“hello friendly reminder that you do not need a special occasion to use nice things! If you wait long enough your nice bath bomb won’t be as fizzy! your favorite fruits will go out of season! candles are meant to be burned, not looked at! you’re not enjoying your special tea if it’s just sitting in your cupboard! you’re allowed to have nice and special things on completely ordinary days! heck, it might just make that day special”
(these words are from someone who goes by the handle “mysteryhacked”; you can follow them on some platform but I’m not sure what the platform is; doesn’t appear to be Facebook or Twitter — someone shared it as a screenshot on Facebook which is how I saw it)
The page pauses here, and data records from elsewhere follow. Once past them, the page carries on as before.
At the r²SCAN level, La2ZnSi in P2_1/m, no. 11 shows a smallest interatomic separation of 2.544 angstrom. At the HSE06 level, Li2Ba2ThS5 in C2/m, no. 12 shows a smallest interatomic separation of 2.318 angstrom. At the r²SCAN level, RuBiAs in P2_1/c, no. 14 shows a smallest interatomic separation of 2.386 angstrom. According to r²SCAN, a (11-20)-oriented surface of Zr2W2C3 in R-3m, no. 166 (slab thickness = 7.8 Å) (remark: doubtful: the cells may differ in a second way, such as a distortion that only some of them made, so their differences needn't come from the stated change) has a smallest interatomic separation of 2.010 angstrom. According to r²SCAN, Ag5Al6 in C2/m, no. 12 has a smallest interatomic separation of 2.734 angstrom. According to PBEsol, V2Pd5 in C2/c, no. 15 has a smallest interatomic separation of 2.595 angstrom. According to r²SCAN, Au7Ag5 in C2/m, no. 12 has a smallest interatomic separation of 2.889 angstrom. According to HSE06, AgCdInSe3 in Cm, no. 8 has a smallest interatomic separation of 2.551 angstrom. At the PBEsol level, Au5In2 in C2/c shows a smallest interatomic separation of 2.851 angstrom. At the PBEsol level, La3GaSi in P2_1/m, no. 11 shows a smallest interatomic separation of 2.552 angstrom. According to r²SCAN, Ba3Pt7Ga2 in C2/m has a smallest interatomic separation of 2.525 angstrom. At the HSE06 level, RbNaCdO2 in C2/c, no. 15 shows a smallest interatomic separation of 2.195 angstrom. According to HSE06, GaAl2Sb3 in Cc, no. 9 has a smallest interatomic separation of 2.660 angstrom. At the HSE06 level, Ca2MoO5 in C2, no. 5 shows a smallest interatomic separation of 1.749 angstrom. At the HSE06 level, SrBiF5 in C2/c, no. 15 shows a smallest interatomic separation of 2.340 angstrom. According to r²SCAN, Sc6AsS5 in C2/m, no. 12 has a smallest interatomic separation of 2.605 angstrom. At the r²SCAN level, Rh7In3 in C2/m shows a smallest interatomic separation of 2.662 angstrom. At the HSE06 level, SrCoTeO5 in C2/c, no. 15 shows a smallest interatomic separation of 1.895 angstrom. At the PBEsol level, In2SeS in P2/m shows a smallest interatomic separation of 2.531 angstrom. According to r²SCAN, RuSbAs in P2_1/c, no. 14 has a smallest interatomic separation of 2.487 angstrom. According to HSE06, NaCdSbS3 in C2/c, no. 15 has a smallest interatomic separation of 2.436 angstrom. According to r²SCAN, Sc5S2 in C2/c, no. 15 has a smallest interatomic separation of 2.574 angstrom. According to r²SCAN, MoNiB2 in P21/m has a smallest interatomic separation of 1.731 angstrom. According to r²SCAN, IrInO4 in P2/c, no. 13 has a smallest interatomic separation of 1.910 angstrom. At the HSE06 level, NaAlSe2 in C2/m, no. 12 shows a smallest interatomic separation of 2.378 angstrom. At the r²SCAN level, Nb2Mo3 in C2/m, no. 12 shows a smallest interatomic separation of 2.689 angstrom. At the HSE06 level, Ga4Al2AsSb5 in C2, no. 5 shows a smallest interatomic separation of 2.489 angstrom. At the PBEsol level, Cs2TiF4Cl2 in C2/m, no. 12 shows a smallest interatomic separation of 1.855 angstrom. According to r²SCAN, RbCl2F in Cm, no. 8 has a smallest interatomic separation of 2.063 angstrom. At the HSE06 level, K2HOCl in P2_1/m, no. 11 shows a smallest interatomic separation of 0.960 angstrom. At the r²SCAN level, FePd2Ni6 in C2/m, no. 12 shows a smallest interatomic separation of 2.434 angstrom. At the r²SCAN level, Ba3Zn4Ge2 in C2/m, no. 12 shows a smallest interatomic separation of 2.540 angstrom.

Computed values

formula & system & theory & remark & result \\
\hline
gaseous SbEt & name: ethylantimony & ωB97M-V without VV10//ωB97X-D3(BJ) & not checked against measurements & static electronic polarizability (αxx + αyy + αzz)/3 10.7 Å³ \\
clean W(110) surface & reaction HfCp(OMe)3 → C8H13HfO3* + H* (by C-H scission; HfCp(OMe)3 = (cyclopentadienyl)trimethoxohafnium) at a full inhibitor layer of butanethiol (bound by BuSH → C4H9* + S* + ½ H2; 2.7 per nm²), 1.48 nm² surface unit cell & r²SCAN+rVV10 & - & qB(reacting W, TS) from Bader charge analysis 0.34 e; qB(reacting C, TS) from Bader charge analysis 0.41 e; qB(reacting H, TS) from Bader charge analysis -0.20 e \\
dissociative electron capture by TaO(NH2)3 in the gas phase giving TaO(NH2)2 + NH2⁻ & - & r²SCAN-D4//ωB97X-D3(BJ) & not checked against measurements & 0 K thermochemical limit for the reaction 3.77 eV \\
ionizing collision of an electron with a free TaHF3 molecule producing TaF3 + H⁺ + 2e & - & ωB97M-V//ωB97X-D3(BJ) & not checked against measurements & 0 K thermochemical limit for the reaction 16.01 eV \\
elementary step CH3CH(CH3)OH* → CH3C(CH3)OH* + H* on EtCp-covered Ru(0001) (1.9 EtCp nm⁻²) & 1.59 nm² surface supercell & harmonic transition-state theory on optB88-vdW//rev-vdW-DF2 & the same calculation in rev-vdW-DF2 missed its lab check on clean surfaces' barriers; any barrier to entering the layer is left out; may be too fast, as any rise to the separated fragments isn't counted & base-10 logarithm of the reaction probability per incident gas molecule at 300 °C, if not blocked by the layer -5.7 \\
gas-phase dissociation Mo(iPrCp)H2⁺ (rearranged) → MoH2 + iPrCp⁺ (rearranged) & - & ωB97M-V//ωB97X-D3(BJ) & not checked against measurements & energy change on dissociation at 0 K 4.23 eV \\
Si-doped polar orthorhombic (Pca2_1) Hf0.5Zr0.5O2 with Si on 6.25% of the cation sites and uncompensated vacancies on 3.12% of the O sites & zero pressure, one Hf15Zr15Si2O62 SQS & r²SCAN+rVV10 & the polar phase is strongly distorted & cell volume per cation 33.34 Å³; avg. polar displacement of anions vs. ideal fluorite lattice sites 0.207 Å \\
water molecule taken up intact or as two OH groups by amorphous InGaZnO4 formed by cooling at 270 kelvin per picosecond & at a site beside a void where it rests at charge 0 as two hydroxyls, with O bonded to Ga at 2.04 Å, In at 2.15 Å, In at 2.27 Å, and O bonded to Zn at 2.00 Å, In at 2.22 Å, In at 2.35 Å, Fermi level at the conduction band minimum, against water vapour & HISS & a learned potential made the glass; not checked against measurements, and a related check on crystals missed; without dispersion; one site in one model & defect formation energy E^f[X^q] for q = 0 -1.47 eV \\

DFT results

With PET-OMat-S (machine-learned potential), we obtain for yttrium rhodium silicide (Y2Rh3Si) [P63/mmc] a volume per atom of 17.5 Å3/atom.

With HSE06, we obtain for the (100) surface of Hf2TiN3 [P21/m] (16.2 Å film) a work function of 3.94 eV.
Crystal	Space group	Theory	Density of states N(E) averaged over approximately E_F ± 0.4 eV [states/eV per atom]
tungsten silicide (W2Si)	I4/mcm	HSE06 hybrid DFT	0.460
Ca-Zn-Al compound CaZnAl	C2/m	r²SCAN+rVV10	0.426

hexagonal ScTiNi4Ga2 (space group P-6m2, no. 187), neutral vacant nickel site (next to 3 Ga, 4 Ni, 3 Sc and 1 Ti), 32-atom cell
functional: WC
electronic density of states near the Fermi level (within about 0.4 eV): 0.713 states/eV per atom

Y3ScO6 (space group R-3), V substituting for Sc (site 1 of 2), 1 in 4
functional: vdW-DF
M_tot per cell: 2 μB
highest spin magnetic moment among all atomic sites: 1.765 μB

cubic Sc3SiC (space group Pm-3m, no. 221), nickel replacing silicon, 1 in 7
functional: r2SCAN+rVV10
electronic density of states near the Fermi level (within about 0.4 eV): 0.370 states/eV per atom

MoPd3 (space group I4/mmm)
functional: GGA-PBEsol
average volume per atom: 14.5 A^3/atom

tetragonal Sr2Pd4AuGa3 (space group P-4m2, no. 115)
functional: HSE
enthalpy of formation: -0.77 eV per atom

VNbO4 (space group P-421m), H substituting for O (next to 2 Nb and 1 V), 6.25% H
functional: r²SCAN
lattice parameter a: 4.693 angstrom
c: 6.038 angstrom
mean dopant-site bond length (CN = 3): 2.113 angstrom
atomic volume change ΔΩ/Ω0: 0.605 %

MgNi3 (space group P63/mmc), (0001) surface, 8.2 Å film
functional: GGA-PBEsol
average nearest-neighbor distance: 2.457 angstrom
film thickness measured between the outermost atomic centers: 6.649 angstrom
closest atom–atom distance: 2.423 angstrom

CaPt3P (space group C2/m), neutral Pt vacancy (9-fold site), 30-atom cell
functional: MS-PBEl
electronic density of states near the Fermi level (within about 0.4 eV): 0.375 states/eV per atom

Calculated properties

According to DFT (PBEsol), intermetallic Mg3Pd4Bi (R-3m, rhombohedral) (wavelength: 633, thickness: 10) has a minimum ħω_p over polarizations of 4.40 eV, an ωp,mid/ωp,max (principal values) of 1, a reflectance at 633 nm of 60 %, a plasmonic quality factor −ε1/ε2 at 633 nm of 0.59, a color coordinate L* of 78 and a CIELAB red–green component of 4.
According to DFT (r2SCAN), DyIr2Si2 (P4/nmm) (wavelength: 633, thickness: 10) has a minimum ħω_p over polarizations of 2.36 eV, an ωp,mid/ωp,max (principal values) of 1, a reflectance at 633 nm of 53 %, a plasmonic quality factor −ε1/ε2 at 633 nm of 0.06, a color coordinate L* of 76 and a CIELAB red–green component of 1.
According to DFT (r2SCAN), Cl2HSc2 (P-3m1, trigonal) has a minimum ħω_p over polarizations of 0.78 eV, an ωp,mid/ωp,max (principal values) of 1, a solar absorption efficiency of a flat surface of 67 %, a visible light transmittance of a film 10 nm thick of 58 %, a plasmonic quality factor −ε1/ε2 at 633 nm of 0.00 and a reflectance at 633 nm of 38 %.
At the r²SCAN+rVV10 level, β-NNb2 (wavelength: 747, thickness: 10) shows a minimum ħω_p over polarizations of 3.58 eV, an ωp,mid/ωp,max (principal values) of 0.79, a reflectance at 747 nm of 58 %, a plasmonic quality factor −ε1/ε2 at 747 nm of 0.00, a color coordinate L* of 79 and a CIELAB red–green component of 1.
At the DFT (r2SCAN) level, spinel LiO4Ti2 (Fd-3m, cubic) shows a minimum ħω_p over polarizations of 2.20 eV, an ωp,mid/ωp,max (principal values) of 1, a solar absorption efficiency of a flat surface of 76 %, a visible light transmittance of a film 10 nm thick of 98 %, a plasmonic quality factor −ε1/ε2 at 633 nm of 0.00 and a reflectance at 633 nm of 3 %.
At the DFT (r2SCAN) level, Ba6Sb3O2 (I4/mmm) shows a minimum ħω_p over polarizations of 0.25 eV, an ωp,mid/ωp,max (principal values) of 1, a solar absorption efficiency of a flat surface of 76 %, a visible light transmittance of a film 10 nm thick of 69 %, a plasmonic quality factor −ε1/ε2 at 633 nm of 0.00 and a reflectance at 633 nm of 21 %.
At the DFT (r2SCAN) level, the magnesium tantalum nitride MgTaN2 (I41/amd, tetragonal) shows a minimum ħω_p over polarizations of 2.89 eV, an ωp,mid/ωp,max (principal values) of 1, a solar absorption efficiency of a flat surface of 43 %, a visible light transmittance of a film 10 nm thick of 70 %, a plasmonic quality factor −ε1/ε2 at 633 nm of 0.00 and a reflectance at 633 nm of 67 %.
According to DFT (PBEsol), intermetallic Sr5Hg2 (C2/c, monoclinic) (wavelength: 555, thickness: 200) has a minimum ħω_p over polarizations of 1.58 eV, an ωp,mid/ωp,max (principal values) of 0.92, a width of the transparency window above the lowest plasmon of 0.00 eV, a reflectance at 555 nm of 63 %, a plasmonic quality factor −ε1/ε2 at 555 nm of 1.01 and a color coordinate L* of 83.
At the DFT (r2SCAN) level, intermetallic Nd2RhAg (P21/m, monoclinic) (wavelength: 300, thickness: 10) shows a minimum ħω_p over polarizations of 3.40 eV, an ωp,mid/ωp,max (principal values) of 0.91, a reflectance at 300 nm of 50 %, a plasmonic quality factor −ε1/ε2 at 300 nm of 0.462, a color coordinate L* of 78 and a CIELAB red–green component of -1.
At the DFT (r2SCAN) level, intermetallic CrAl6 (Cmcm, orthorhombic) (wavelength: 633, thickness: 10) shows a minimum ħω_p over polarizations of 1.93 eV, an ωp,mid/ωp,max (principal values) of 0.80, a reflectance at 633 nm of 60 %, a plasmonic quality factor −ε1/ε2 at 633 nm of 0.00, a color coordinate L* of 83 and a CIELAB red–green component of -1.
At the r²SCAN+rVV10 level, InSb2Te4 (R-3m) (wavelength: 350, thickness: 10) shows a minimum ħω_p over polarizations of 2.83 eV, an ωp,mid/ωp,max (principal values) of 1, a reflectance at 350 nm of 74 %, a plasmonic quality factor −ε1/ε2 at 350 nm of 1.44, a color coordinate L* of 83 and a CIELAB red–green component of 0.00.
At the r²SCAN+rVV10 level, Ba4I3S (R-3m, rhombohedral) shows a minimum ħω_p over polarizations of 2.75 eV, an ωp,mid/ωp,max (principal values) of 1, a solar absorption efficiency of a flat surface of 46 %, a visible light transmittance of a film 10 nm thick of 88 %, a plasmonic quality factor −ε1/ε2 at 1550 nm of 3.17 and a reflectance at 1550 nm of 89 %.
According to DFT (r2SCAN), the lithium strontium niobium oxide Li2Sr3Nb4O13 (I4/mmm, tetragonal) has a minimum ħω_p over polarizations of 0.08 eV, an ωp,mid/ωp,max (principal values) of 1, a solar absorption efficiency of a flat surface of 57 %, a visible light transmittance of a film 10 nm thick of 99 %, a plasmonic quality factor −ε1/ε2 at 633 nm of 0.00 and a reflectance at 633 nm of 1 %.
At the DFT (PBEsol) level, the zirconium molybdenum nitride ZrMoN (P4/nmm, tetragonal) (wavelength: 555, thickness: 200) shows a minimum ħω_p over polarizations of 5.12 eV, an ωp,mid/ωp,max (principal values) of 1, a reflectance at 555 nm of 42 %, a plasmonic quality factor −ε1/ε2 at 555 nm of 0.00, a color coordinate L* of 72.4 and a CIELAB red–green component of 1.
According to DFT (r2SCAN), Mg2Sn9O13 (C2/m) has a minimum ħω_p over polarizations of 0.09 eV, an ωp,mid/ωp,max (principal values) of 0.05, a solar absorption efficiency of a flat surface of 66 %, a visible light transmittance of a film 10 nm thick of 84 %, a plasmonic quality factor −ε1/ε2 at 633 nm of 0.00 and a reflectance at 633 nm of 36 %.
According to DFT (r2SCAN), the gallium sulfide Ga11S16 (P-4m2, tetragonal) has a minimum ħω_p over polarizations of 2.19 eV, an ωp,mid/ωp,max (principal values) of 1, a solar absorption efficiency of a flat surface of 76 %, a visible light transmittance of a film 10 nm thick of 84 %, a plasmonic quality factor −ε1/ε2 at 633 nm of 0.00 and a reflectance at 633 nm of 20 %.
At the DFT (r2SCAN) level, the niobium indium boride Nb2InB (P63/mmc, hexagonal) (wavelength: 633, thickness: 10) shows a minimum ħω_p over polarizations of 2.97 eV, an ωp,mid/ωp,max (principal values) of 1, a reflectance at 633 nm of 46 %, a plasmonic quality factor −ε1/ε2 at 633 nm of 0.00, a color coordinate L* of 73 and a CIELAB red–green component of 2.
At the r²SCAN+U level, the lithium nickel oxide LiNi4O5 (I4/m, tetragonal) (wavelength: 633, thickness: 10) shows a minimum ħω_p over polarizations of 0.33 eV, an ωp,mid/ωp,max (principal values) of 1, a width of the transparency window above the lowest plasmon of 1.70 eV, a reflectance at 633 nm of 33 %, a plasmonic quality factor −ε1/ε2 at 633 nm of 0.00 and a color coordinate L* of 45.
At the DFT (PBEsol) level, Sr2NiSi (R3m) (wavelength: 555, thickness: 200) shows a minimum ħω_p over polarizations of 0.79 eV, an ωp,mid/ωp,max (principal values) of 1, a reflectance at 555 nm of 50 %, a plasmonic quality factor −ε1/ε2 at 555 nm of 0.50, a color coordinate L* of 75.8 and a CIELAB red–green component of 0.00.
At the DFT (PBEsol) level, V6SiC3 (P21/m) (wavelength: 633, thickness: 10) shows a minimum ħω_p over polarizations of 2.18 eV, an ωp,mid/ωp,max (principal values) of 0.86, a reflectance at 633 nm of 57 %, a plasmonic quality factor −ε1/ε2 at 633 nm of 0.03, a color coordinate L* of 79 and a CIELAB red–green component of 0.00.
At the DFT (PBEsol) level, PrPd2O4 (I41/a) (wavelength: 633, thickness: 10) shows a minimum ħω_p over polarizations of 0.63 eV, an ωp,mid/ωp,max (principal values) of 1, a reflectance at 633 nm of 21 %, a plasmonic quality factor −ε1/ε2 at 633 nm of 0.00, a color coordinate L* of 58 and a CIELAB red–green component of -2.
According to DFT (PBEsol), the calcium yttrium selenide Ca2YSe3 (P-3m1, trigonal) (wavelength: 633, thickness: 10) has a minimum ħω_p over polarizations of 1.73 eV, an ωp,mid/ωp,max (principal values) of 1, a width of the transparency window above the lowest plasmon of 1.19 eV, a reflectance at 633 nm of 7 %, a plasmonic quality factor −ε1/ε2 at 633 nm of 0.00 and a color coordinate L* of 41.
According to DFT (PBEsol), intermetallic Sc5MgIn3 (P63/mcm, hexagonal) (wavelength: 633, thickness: 10) has a minimum ħω_p over polarizations of 1.63 eV, an ωp,mid/ωp,max (principal values) of 0.57, a reflectance at 633 nm of 48 %, a plasmonic quality factor −ε1/ε2 at 633 nm of 0.00, a color coordinate L* of 74 and a CIELAB red–green component of 0.00.
At the DFT (PBEsol) level, the yttrium indium oxide Y6In2O (Fm-3m, cubic) (wavelength: 555, thickness: 200) shows a minimum ħω_p over polarizations of 2.98 eV, an ωp,mid/ωp,max (principal values) of 1, a reflectance at 555 nm of 56 %, a plasmonic quality factor −ε1/ε2 at 555 nm of 0.44, a color coordinate L* of 79.8 and a CIELAB red–green component of 1.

And I say: YES!!! THIS. I love using my grandmother’s china for my everyday dishes. And spending beautiful evenings lit by nice candles that I bought from the thrift store for 50 cents or a dollar because the person who bought them 10 years ago at a boutique for 15 dollars never used them (they were “too pretty to burn”), and then later the person died or had to downsize and so that too-pretty-to-burn candle ended up in a thrift shop.
Long ago (around 1998), I had a beautiful jacket that I kept saving for special occasions. Over the years of me saving it for some special occasion that never arrived, the beautiful jacket got ruined by mildew. So I know whereof I speak!
And on this general carpe-diemish topic, one of my favorite ancient poems just came to me. It’s from the Odes, a collection of Latin lyric poems by Horace (65 BC- 8 BC). I no longer have the magazine clipping or whatever that I had taped to the cabinets of my trailer back in Austin 20 years ago, but I have read the poem so many times I can (mostly) remember what that text said. Note, a google will reveal various versions of the translation, none of which quite feel as rhythmically satisfying to me as the version I memorized all those years ago, and have (with errors no doubt) retyped below for you:
Seek not to know — we cannot know — what ends, the gods will bring, my love, to you or me.
Consult no Babylonian astrologers!
Far better to endure whatever comes, whether Jove grant us many winters more, or whether this be the last, that now wears out
the Tuscan sea upon opposing rocks.
Be wise. Strain clear the wine. Since life is brief, cut short far-distant hopes.
Even while we speak, time, envious, takes flight.
Live this day well.
Put little trust in what tomorrows hold.